Tuesday, August 31, 2004
Lost and Found Music
by Wayne Robins
A walk through the odds and ends of recorded music that I come across by chance, and sometimes really like.
I'm pretty sure of myself when it comes to rhythm and blues, soul and funk from the '50s, '60s and '70s. There's not a lot I haven't heard, or heard of, or so I think. I own vinyl albums by the Mighty Marvelows, Lazy Lester, Chris Kenner, the Jaynettes, and even the Turbans, the great uptempo doo-wop group that sang the unforgettable "When You Dance." (And what's really interesting about the latter is that some '50s experts believe that the Turbans never recorded an album, and that what I own is a lovingly-put together bootleg of, like I said, an album that never existed).
So I was pretty surprised to come across what appears to be a
U.K. compilation of soul and funk called "One-On" Volume 3. What intrigued me about it was that a number of artists had the right sounding names. But I had never heard of them. And as the names of the acts roll off my fingers: the New Process, the Mighty Imperials, the Aristocrats Organization, Wanda Davis...I realized you had probably never heard of them, either.
The disc originally came as a free promotional disc with issue three of Grand Slam magazine, a U.K. publication apparently devoted to the pursuit of unexamined funk. And the music is fascinating, much of it sounding like it was recorded in the first funk era, the early and mid-'70s, in some place like Birmingham, except it's hard to tell whether it's Birmingham, Ala. or Birmingham, England.
Actually, Grand Slam comes out of Nottingham, England. The Web site, gsmag.net, has little but the cover of the April/May 2004 issue (Vol. 2, issue 1). The cover shot: a proudly Afro'd Jimmy Castor. There are also cover lines for Jay-Z, Rakim, and Nas, which strikes me as a sound marketing move: sell the accessible hip-hop to underwrite the weirder funk explorations. In fact, the last half of the 13 song disc is mostly hip-hop, but there is some sharp stuff: C$ and DJ Chase's "Ladies Can I Have Your Attention" is a fun track in the De La Soul vein.

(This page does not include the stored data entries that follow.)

Estimates for ideal, clean interfaces

According to estimated r2SCAN+rVV10, P-4m2 HgCdTe₂ (100) [zincblende (110)] with a Pm-3n Mo₃Ge (100) overlayer (remark: this method failed a lab check: work of separation) has a work per unit area to separate the interface into two free surfaces of 2 J m⁻².
According to estimated r2SCAN+rVV10, Pm-3m TbMg (111) with a P6₂22 NbSi₂ (10-11) overlayer has a work per unit area to separate the interface into two free surfaces of 2.9 J m⁻².
According to estimated r2SCAN+rVV10, Im-3m Fe (110) with a P6₃/mmc Os (0001) overlayer has a work per unit area to separate the interface into two free surfaces of 5.8 J m⁻².
According to estimated r2SCAN+rVV10, Pm-3n V₃Si (111) with a Pm-3n Mo₃Si (100) overlayer has a work per unit area to separate the interface into two free surfaces of 5 J m⁻².
At the estimated r2SCAN+rVV10 level, P-6m2 LiPd(10-10) on I4/mcm Mo2B(001) shows a work per unit area to separate the interface into two free surfaces of 3.8 J m⁻².
At the estimated r2SCAN+rVV10 level, Cmme Pb2OClF(001) on I-42m Cu2ZnGeSe4(101) shows a work per unit area to separate the interface into two free surfaces of 0.8 J m⁻².
According to estimated r2SCAN+rVV10, P4₂/mnm MoO₂ (001) with a Fm-3m Co (111) overlayer has a work per unit area to separate the interface into two free surfaces of 2.2 J m⁻².
According to estimated r2SCAN+rVV10, Fm-3m Co₂MnGa (111) with a Fm-3m Co₂MnSi (111) overlayer has a work per unit area to separate the interface into two free surfaces of 6.1 J m⁻².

This document contains no calculations or measurements, only machine-learned estimates of what each named method would give. Some random noise has been added.

For a pair of adjacent defects in zinc-blende GaAs comprising the Cr-on-Ga substitution and the Pd_Ga substitutional defect (remark: all defects neutral), we find the ML-estimated HSE06 defect-defect binding energy to be 0.6 eV.
For reference, the ML-estimated HSE06 neutral complex binding energy for substitutional Li on the Sr site and Cu at a site normally held by Ti in adjacent positions in the SrTiO3 (I4/mcm) lattice is 0.0 eV.
We report the ML-estimated HSE06 defect-pair binding energy for Te on the O sublattice immediately neighbouring Sb substituting for O in fluorite CeO2 (remark: all defects neutral) as 1.0 eV.
As for the first-neighbour pair formed by a single Ca atom replacing In and a vacant Ga site in crystalline InGaZnO4, with Ga and Zn ordered in rows, the binding energy (energy released when two neutral defects form a neutral pair) with ML-estimated HSE06 comes out at -0.2 eV.
The neutral-state binding energy for H at an interstitial site immediately neighbouring S at an interstitial site in rutile TiO2, according to ML-estimated HSE06, is about 1.5 eV.
Density functional theory with ML-estimated HSE06 puts the defect binding energy (pair and separate parts all uncharged, positive means bound) for one Cu atom in place of a host Zn atom and Bi occupying one Zn site on neighbouring sites in zinc-blende ZnTe at 2.0 eV.
Checked the ML-estimated HSE06 defect-pair binding energy for rutile GeO2 containing W occupying one Ge site and one Mo atom in place of a host Ge atom as nearest neighbours (remark: all defects neutral) and got 1.33 eV.
The ML-estimated HSE06 prediction for the pair stabilization energy (energy saved by combining two neutral defects into a neutral complex) of zinc-blende ZnSe with the P_Se substitutional defect sitting right next to the Na interstitial is about 2.59 eV.
The predicted pairwise binding energy for the C interstitial as a nearest neighbour of a single Re atom replacing Ti in TiO2 (P42/mnm) (remark: all defects neutral), using ML-estimated HSE06, is -0.1 eV.
If you need the complex binding energy (sum of the two neutral formation energies minus that of the neutral pair) for a complex of Sb on the S sublattice and the V_S defect at nearest-neighbour separation in zinc-blende ZnS, ML-estimated HSE06 gives 2.4 eV.
The ML-estimated HSE06 prediction for the neutral complex binding energy of a complex of Br occupying one O site and a single Cr interstitial at nearest-neighbour separation in quartz-type GeO2 is -0.43 eV.
Surrogate-model predictions

* orthorhombic AlInN2(010) [wurtzite (10-10)] covered by cubic ZrIr3(111): ML-predicted r2SCAN+rVV10 (remark: this method failed a lab check: work of separation) W_sep 2.73 J/m^2
* α-BiNbO4(010) covered by rhombohedral NaHF2(01-12): ML-predicted r2SCAN+rVV10 W_sep 0.38 J/m^2
* α-GaGeTe(0001) covered by tetragonal ThOTe(001): ML-predicted r2SCAN+rVV10 W_sep 0.22 J/m^2
* cubic Rb2Se(110) covered by tetragonal CoPt(100): ML-predicted r2SCAN+rVV10 (remark: this method failed a lab check: work of separation) W_sep 1.11 J/m^2
* La(111) on YF3(111) (β-YF3 structure): ML-predicted r2SCAN+rVV10 (remark: this method failed a lab check: a work of adhesion's change between two substrates) W_sep 1.01 J/m^2
* tetragonal BaCu2O2(001) covered by orthorhombic InGaN2(100) [wurtzite (11-20)]: ML-predicted r2SCAN+rVV10 W_sep 2.31 J/m^2
* cubic MgTe2(100) covered by cubic LaSe(100): ML-predicted r2SCAN+rVV10 (remark: this method failed a lab check: work of separation) W_sep 1.05 J/m^2
* rock-salt NdN(100) covered by cubic CoAl2O4(100): ML-predicted r2SCAN+rVV10 W_sep 2.07 J/m^2
* interface between Sr(001) and Pb-terminated PbTiO3(100): ML-predicted r2SCAN+rVV10 (remark: this method failed a lab check: a work of adhesion's change between two substrates) W_sep 0.97 J/m^2
* rhombohedral MgAl2Se4(0001) covered by hexagonal CuS(0001): ML-predicted r2SCAN+rVV10 (remark: this method failed a lab check: work of separation) W_sep 0.51 J/m^2
* anti-ThCr2Si2-type Gd2BiO2(101) covered by cubic LaMg(110): ML-predicted r2SCAN+rVV10 W_sep 1.83 J/m^2
* scheelite-type CaZnF4(101) covered by fcc Cu(111): ML-predicted r2SCAN+rVV10 (remark: this method failed a lab check: work of separation) W_sep 0.77 J/m^2
* tetragonal WO3(001) covered by hexagonal Tb(10-10): ML-predicted r2SCAN+rVV10 (remark: this method failed a lab check: work of separation) W_sep 4.06 J/m^2
* interface between AgMg(110) and ReB2(11−20): ML-predicted r2SCAN+rVV10 (remark: this method has passed no lab check, and failed one on pairs that react) W_sep 2.95 J/m^2
* tetragonal MnPd(110) covered by cubic LaZn(110): ML-predicted r2SCAN+rVV10 W_sep 2.66 J/m^2
* hexagonal TaSi2(10-10) covered by cubic ZrRu(100): ML-predicted r2SCAN+rVV10 W_sep 5.23 J/m^2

Surrogate-model predictions

ML-predicted r2SCAN+rVV10 run on P21/m MoTe2(001) on Pmn21 AgCd2GaS4(100) (remark: this method failed a lab check: work of separation) finished: work of separation = 0.32 J/m^2
ML-predicted r2SCAN+rVV10 run on Fm-3m Ni(100) on Pnma BaCl2(001) (remark: this method failed a lab check: work of separation) finished: work of separation = 0.73 J/m^2
ML-predicted r2SCAN+rVV10 run on Pm-3m ZrIr3(100) on Pnma SrSnO3(001) (remark: this method failed a lab check: work of separation) finished: work of separation = 2.68 J/m^2
ML-predicted r2SCAN+rVV10 run on Ba2Nb5O9(001)/WN(10-10) finished: work of separation = 2.62 J/m^2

Calculated results with some random noise added

zircon-type hafnium silicate, V_O–P_Si complex / approximate DFT-HSE06 / transition level below conduction band (+1/-1): 1.36 eV
β-Ga2O3 (C2/m), Ca on Ga's site next to N on O's site / approximate DFT-HSE06 / transition level below conduction band (-1/-2): 1.21 eV
wurtzite GaN (P63mc), In on Ga's site next to a vacancy of N / approximate DFT-HSE06 (remark: at or just beyond a band edge in HSE06) / transition level below conduction band (0/-1): 0.2 eV
alpha-quartz SiO2 (P3221), C on O's site next to Hf on Si's site / approximate DFT-HSE06 (remark: C_O–Hf_Si(+2) may not be converged; C_O–Hf_Si(+1) may not be converged; the host may rearrange around C_O–Hf_Si(+1); the host may rearrange around C_O–Hf_Si(+2)) / transition level below conduction band (+2/+1): 4.97 eV
c-boron nitride, H_i–O_N complex / approximate DFT-HSE06 / transition level below conduction band (+2/0): 3.02 eV
α-quartz GeO2 (P3121), N on O's site next to N on O's site / approximate DFT-HSE06 (remark: the host may rearrange around N_O–N_O(+2)) / transition level below conduction band (+2/+1): 3.97 eV
cubic diamond (carbon), Mg_C–B_C complex / approximate DFT-HSE06 / transition level below conduction band (-1/-2): 1.44 eV
hexagonal lanthanum oxide (P-3m1), Sr_La / approximate DFT-HSE06 (remark: the host may rearrange around Sr_La(+1)) / transition level below conduction band (+1/0): 5.54 eV
silicon (Si), V_Si / approximate DFT-HSE06 / transition level below conduction band (+2/+1): 0.85 eV
rutile titanium dioxide, H_i–V_Ti complex / approximate DFT-HSE06 (remark: sensitive to the host's soft mode; the host may rearrange around v_Ti–H_i(+1)) / transition level below conduction band (+1/-3): 2.55 eV
monoclinic IGZO (InGaZnO4) (P2/m), W_In–Hf_In complex, long-range-ordered alloy / approximate DFT-HSE06 (remark: Hf_In–W_In(+4) may not be converged) / transition level below conduction band (+4/+3): 1.06 eV
2H-molybdenum disulfide, Re_Mo / approximate DFT-HSE06 (remark: the donor level of Re_Mo is probably too deep) / transition level below conduction band (+1/0): 0.48 eV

Surrogate-model predictions

ML-predicted r2SCAN+rVV10 gives the Zn(0001)/wolframite-structured ZnWO4(010) interface (remark: this method failed a lab check: a work of adhesion's change between two substrates) a work of separation of 0.4 J m⁻².

ML-predicted r2SCAN+rVV10 gives R-3m Th3N4(0001) covered by Pnma Pt3Ge2(101) (remark: this method failed a lab check: work of separation) a work of separation of 1.5 J m⁻².

ML-predicted r2SCAN+rVV10 predicts that the CoAl(110)/fluorite-structured BaF2(110) interface (remark: this method failed a lab check: a work of adhesion's change between two substrates) has a work of separation of 0.5 J m⁻².

ML-predicted r2SCAN+rVV10 gives P-3m1 Nd2O2Se(01-11) covered by Pbam Ti9Se2(010) (remark: this method failed a lab check: work of separation) a work of separation of 1.3 J m⁻².

ML-predicted r2SCAN+rVV10 gives P42/mnm GeO2(110) covered by Pbam Y4C5(100) (remark: this method failed a lab check: work of separation) a work of separation of 1.9 J m⁻².

ML-predicted r2SCAN+rVV10 gives Pn-3m Cu2O(110) covered by R32 Ni3Se2(10-11) (remark: this method failed a lab check: work of separation) a work of separation of 1.4 J m⁻².

ML-predicted r2SCAN+rVV10 gives Fm-3m Pt(111) on P63/mmc Na3P(10-10) (remark: this method failed a lab check: work of separation) a work of separation of 1.9 J m⁻².

ML-predicted r2SCAN+rVV10 predicts that P-31m Ta2N(0001) covered by Im-3m Nb(111) has a work of separation of 4.5 J m⁻².

ML-predicted r2SCAN+rVV10 predicts that Pm-3m YZn(110) on Pbca HfO2(010) (remark: this method failed a lab check: work of separation) has a work of separation of 1.9 J m⁻².

ML-predicted r2SCAN+rVV10 gives P63/mmc Ti(0001) covered by P-6m2 WC(10-10) a work of separation of 6.4 J m⁻².

ML-predicted r2SCAN+rVV10 predicts that 4H SiC(10-10) covered by Immm Na2PtO2(011) has a work of separation of 1.8 J m⁻².

ML-predicted r2SCAN+rVV10 gives R-3m Tl2O(0001) covered by P63/mmc MoTe2(0001) a work of separation of 0.4 J m⁻².

ML-predicted r2SCAN+rVV10 gives Pbam Bi2Al4O9(010) covered by Cmce P(010) a work of separation of 0.2 J m⁻².

ML-predicted r2SCAN+rVV10 gives P-31m Ta2N(0001) covered by Pm-3m MgAu(111) a work of separation of 3.1 J m⁻².

ML-predicted r2SCAN+rVV10 gives Fm-3m KBr(100) covered by I41/amd ZrSiO4(110) a work of separation of 0.3 J m⁻².

ML-predicted r2SCAN+rVV10 gives Fm-3m Co2MnGe(111) covered by Pnma ZrPtGe(001) a work of separation of 4.6 J m⁻².

ML-predicted r2SCAN+rVV10 predicts that Pm-3m RuAl(110) on P63/mmc AuSn(10-10) has a work of separation of 2.4 J m⁻².

ML-predicted r2SCAN+rVV10 predicts that Fm-3m NaBr(110) on I-42d AgGaSe2(101) has a work of separation of 0.3 J m⁻².

ML-predicted r2SCAN+rVV10 predicts that P-3m1 CaMg2Bi2(0001) covered by P63/mmc SrIn2P2(0001) has a work of separation of 1.1 J m⁻².

ML-predicted r2SCAN+rVV10 predicts that Cmcm FeAl6(111) on I4/mcm Co2B(101) has a work of separation of 4.1 J m⁻².

ML-predicted r2SCAN+rVV10 gives I-42d AgInTe2(001) covered by Fd-3m ZrW2(111) (remark: this method failed a lab check: work of separation) a work of separation of 3.3 J m⁻².

ML-predicted r2SCAN+rVV10 gives Fm-3m VN(100) covered by Pm-3m VIr3(111) a work of separation of 2.7 J m⁻².

ML-predicted r2SCAN+rVV10 gives P212121 BaSiO3(001) covered by Im-3m W(111) (remark: this method failed a lab check: work of separation) a work of separation of 1.2 J m⁻².

ML-predicted r2SCAN+rVV10 predicts that I4/mmm Rb2HgO2(001) on Fm-3m LiBr(100) has a work of separation of 0.2 J m⁻².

Estimated by a model fitted to DFT

According to ML-predicted r2SCAN+rVV10, TiSi₂(111) (Fddd) deposited on SiTe₂(01-11) has a work of separation of 1.1 J/m².
According to ML-predicted r2SCAN+rVV10, TiS₃(10-1) deposited on CaF₂(111) has a work of separation of 0.3 J/m².
At the ML-predicted r2SCAN+rVV10 level, YPt₂(111) deposited on TlI(001) (remark: this method failed a lab check: work of separation) shows a work of separation of 1.1 J/m².
According to ML-predicted r2SCAN+rVV10, Nb₃Al₂C(100) deposited on YB₄(001) has a work of separation of 4 J/m².
According to ML-predicted r2SCAN+rVV10, NbB₂(10-11) deposited on TaRu(101) has a work of separation of 4.3 J/m².
At the ML-predicted r2SCAN+rVV10 level, Mo(100) deposited on monoclinic MoTe₂(001) shows a work of separation of 2.1 J/m².
According to ML-predicted r2SCAN+rVV10, PdHg(101) deposited on Ba₂PbO₄(112) (remark: this method failed a lab check: work of separation) has a work of separation of 0.8 J/m².
At the ML-predicted r2SCAN+rVV10 level, I4/mcm Ir3Si(110) on I41/a BaMoO4(112) (remark: this method failed a lab check: work of separation) shows a work of separation of 1.2 J/m².
At the ML-predicted r2SCAN+rVV10 level, Nb₃B₄(001) deposited on cubic ZnS(110) (remark: this method failed a lab check: work of separation) shows a work of separation of 2.2 J/m².
At the ML-predicted r2SCAN+rVV10 level, Im-3m Nb(110) on C2/m TaTe2(20-1) shows a work of separation of 1.8 J/m².
At the ML-predicted r2SCAN+rVV10 level, Ir(100) deposited on V₅Si₃(110) shows a work of separation of 6.1 J/m².
According to ML-predicted r2SCAN+rVV10, Sn(100) deposited on LaCuOS(001) (remark: this method failed a lab check: work of separation) has a work of separation of 1.3 J/m².
At the ML-predicted r2SCAN+rVV10 level, the Al₃Sc(111)–Mo₂N(001) interface (remark: this method has passed no lab check, and failed one on pairs that react) shows a work of separation of 3.1 J/m².
At the ML-predicted r2SCAN+rVV10 level, the RuAl(110)–Ti-terminated Ti₂AlN(0001) interface (remark: this method has passed no lab check, and failed one on pairs that react) shows a work of separation of 5.4 J/m².
According to ML-predicted r2SCAN+rVV10, TiO(20-1) deposited on Ni₃S₂(10-11) has a work of separation of 2.2 J/m².
At the ML-predicted r2SCAN+rVV10 level, Ta₅B₆(010) deposited on MgB₂(0001) shows a work of separation of 5.4 J/m².
At the ML-predicted r2SCAN+rVV10 level, Al(111) on MgWO4(010) (wolframite structure) (remark: this method failed a lab check: a work of adhesion's change between two substrates) shows a work of separation of 0.6 J/m².
At the ML-predicted r2SCAN+rVV10 level, P63/mmc Sr(0001) on R-3m YOF(0001) (remark: this method failed a lab check: work of separation) shows a work of separation of 0.5 J/m².
According to ML-predicted r2SCAN+rVV10, the Na(110)–La-terminated La₂SiO₅(010) interface (remark: this method failed a lab check: a work of adhesion's change between two substrates) has a work of separation of 0.5 J/m².
According to ML-predicted r2SCAN+rVV10, ZrN(100) deposited on HgI₂(001) (remark: this method failed a lab check: work of separation) has a work of separation of 0.9 J/m².
At the ML-predicted r2SCAN+rVV10 level, A15 W(111) deposited on Sb₂Te₃(0001) (remark: this method failed a lab check: work of separation) shows a work of separation of 3 J/m².
At the ML-predicted r2SCAN+rVV10 level, LaSe(100) deposited on LiTl(100) shows a work of separation of 1 J/m².
According to ML-predicted r2SCAN+rVV10, P63/mmc Er(10-11) on P63/mmc Mo2GaC(0001) has a work of separation of 3.9 J/m².
At the ML-predicted r2SCAN+rVV10 level, hexagonal Co(0001) deposited on SnTe(100) (remark: this method failed a lab check: work of separation) shows a work of separation of 2 J/m².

But the first six tracks are pure phantom funk. Wanda Davis has a terrific delivery on "Save Me," but the drummer sounds like he's using a hammer and nails to hang a picture somewhere else in the building. The Mighty Imperials featuring Joseph Henry do a whiz-bang version of Eddie Floyd's "I Never Found Me A Girl." The New Process (what a name!) kicks in with "Freedom," a social-consciousness tune in the Isley Brothers vein. The best is by a fine yet obscure singer named Silky Vincent, whose "Funky World Part I" is a gritty but smooth topical soul blues that is probably playing right now in the jukebox in the poolhall wherever Original Gangstas go to meet and greet.